On Syncing

So it’s occured to me that I talk about this (syncing prints) a lot but I don’t ever actually say how we do it… Gobo Fraggle finally called me on it at MYSTcommunity, but since it was in a somewhat off-topic conversation, I decided to post the answer in a more public venue for easy reference at a later date.

Anyway, this requires a little bit of pre-explaination with regards to modern 35mm projector technology. Unlike old-fashioned projectors, ours are not reel-to-reel (think of the home-theatre 8mm and 16mm projectors if you don’t know what reel-to-reel is). With modern-day movies averaging 6 reels in length, and movie multiplexes housing anywhere between 6 and 30 projectors, it becomes largely impractical and annoying to employ enough people to monitor the movies as they play and change the reel over roughly every 15 to 20 minutes. So, what we do is we take all of the reels, and we tape them together. We then take this massive disc of film and lay it on a “platter”, which feeds out from the center like an 8-track tape. This then runs through the projector and feeds back onto a different platter. Our “trees” have 3 platters each, so we can have one running (taking up 2 platters) and one sitting on the third for a later show.

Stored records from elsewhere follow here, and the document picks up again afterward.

Crystal, Space group, Case, Theory, Remark, Formation energy [eV/atom], lab value
NbWS₃Te, "P3m1, no. 156", -, r²SCAN+rVV10, doubtful: it includes the strain energy of another functional's geometry, -0.9, -
Ca3PbF8, Pm-3m, -, SevenNet-0 (machine-learned potential), -, -3.5, -
SrInVO₄, "Pnma, no. 62", -, PBE+U, -, -2.5, -
ordered PtGe₀.₅Si₀.₅, "P2₁, no. 4", -, DFT (LDA), -, -0.5, -
ordered HfSn₀.₅Si₀.₅O₄, "Cmm2, no. 35", -, DFT (PBE), -, -2.7, -
ZrSn₃Te₈, "R3̄m, no. 166", -, DFT (r2SCAN), -, -0.3, -
BiNbSe₂Te₂, "P6̄m2, no. 187", -, DFT (PBEsol), doubtful: it includes the strain energy of another functional's geometry, -0.3, -
BaTiO3, Amm2, -, SevenNet-l3i5+D3(BJ) (machine-learned potential), -, -3.2, BaTiO3 (P4mm): formation enthalpy = -1659.8 kJ/mol (298 K)
Nb₂CN, "Pmm2, no. 25", -, SevenNet-l3i5 (machine-learned potential), -, -0.7, -
RuNi, "P4/mmm, no. 123", -, DFT (r2SCAN), -, 0.2, -
Ti₇C₃N₄, "I4mm, no. 107", -, DFT (PBEsol), -, -1.5, -
Gd3Co2B6, P63/m, -, PBE+U, -, -0.2, -
La₂SnN₂S₂, "P6̄m2, no. 187", -, DFT (PBEsol), -, -0.9, -
ordered Sn₀.₅Si₀.₅O₂, "P321, no. 150", -, DFT (r2SCAN), -, -2.2, -
Hf₄AlN₃, "P6₃/mmc, no. 194", -, DFT (PBEsol), -, -1.6, -
BiNb₂AsS₄, "P3̄m1, no. 164", -, DFT (PBEsol), doubtful: it includes the strain energy of another functional's geometry, -0.8, -
TaSnS₄, "P2/m, no. 10", -, PBE+D3(BJ), -, -0.8, -
AsNbO₄, "Pnna, no. 52", -, optB88-vdW, doubtful: it includes the strain energy of another functional's geometry, -2.3, -
ordered Si₀.₅Sn₀.₅, "Fm3̄m, no. 225", -, DFT (PBEsol), -, 0.3, -
Ba₂AuGaO₄, "P4/mmm, no. 123", -, DFT (PBE), -, -1.6, -
ordered CaSe₀.₂₅Te₀.₇₅, "P4̄m2, no. 115", -, rSCAN, doubtful: it includes the strain energy of another functional's geometry, -1.7, -
ordered In₀.₂Ga₀.₈Bi, "R3m, no. 160", -, PET-OMat-S (machine-learned potential), -, 0.0, -
HgSc₂S₄, "P4̄2m, no. 111", -, DFT (PBE), -, -1.2, -
PtCoGeSi, "P2₁/m, no. 11", -, optB88-vdW, doubtful: it includes the strain energy of another functional's geometry, -0.4, -
ScAl2P3, P-6m2, -, DFT (PBE), doubtful: it includes the strain energy of another functional's geometry, -0.7, -
cubic perovskite YAlO₃, -, -, DFT (PBEsol), -, -3.3, "YAlO3 (perovskite, Pnma): formation enthalpy = -1813.4 kJ/mol (298 K)"
rutile CrO2, P42/mnm, started as rutile, DFT (PBE), -, -1.9, formation enthalpy = -596.2 kJ/mol (298 K)
SnSi5C6, P3m1, -, PBE+D3, -, 0.0, -
ordered CdS₀.₅Se₀.₅, "P3m1, no. 156", -, DFT (PBEsol), -, -0.6, -
AuAgCd2, Pmm2, -, DFT (r2SCAN), doubtful: it includes the strain energy of another functional's geometry, -0.1, -
ordered TiCl₁.₅I₁.₅, "Pm, no. 6", -, PBE+D3(BJ), -, -1.4, -
Hf2GeSiO8, I-4, -, DFT (PBE), -, -2.9, -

When we sync a print, we’re basically running the same print through multiple projectors at the same time. This requires a number of extra rollers to move the film from one projector to the next, and as I can personally attest, setting up these rollers can at times be a real pain. To get into a bit more detail, we thread the film off of the platter in the theatre where we want to start the sync, run it to the intake on the projector back through the “tree”, and then, since we want to keep going, we skip threading the platter and projector for the moment and move to the sync rollers. We follow the rollers to the next projector we want to add, thread through its intake rollers, out through its “tree”, and on to the next set of rollers. We repeat this process until we’ve threaded all of our sync rollers and end on the platter beside the projector we want to end at. Then, starting at the last projector, we thread each projector, pulling out any slack as we go so we don’t loose tension (tension is important to keeping the film off the ground and running properly… if we loose it, alarms go off and the movie stops to prevent causing damage to the film).

We’re fortunate in that our theatre’s projectors can be automated, so that starting them all simultaneously is handled by the computer; all we do is hit “start” on one of them and they all start. Assuming everything was threaded properly, we don’t snap the film or loose tension. Trust me, when you’ve got that many people waiting to see a movie (and especially one like Star Wars), having film trouble is a bad thing ;).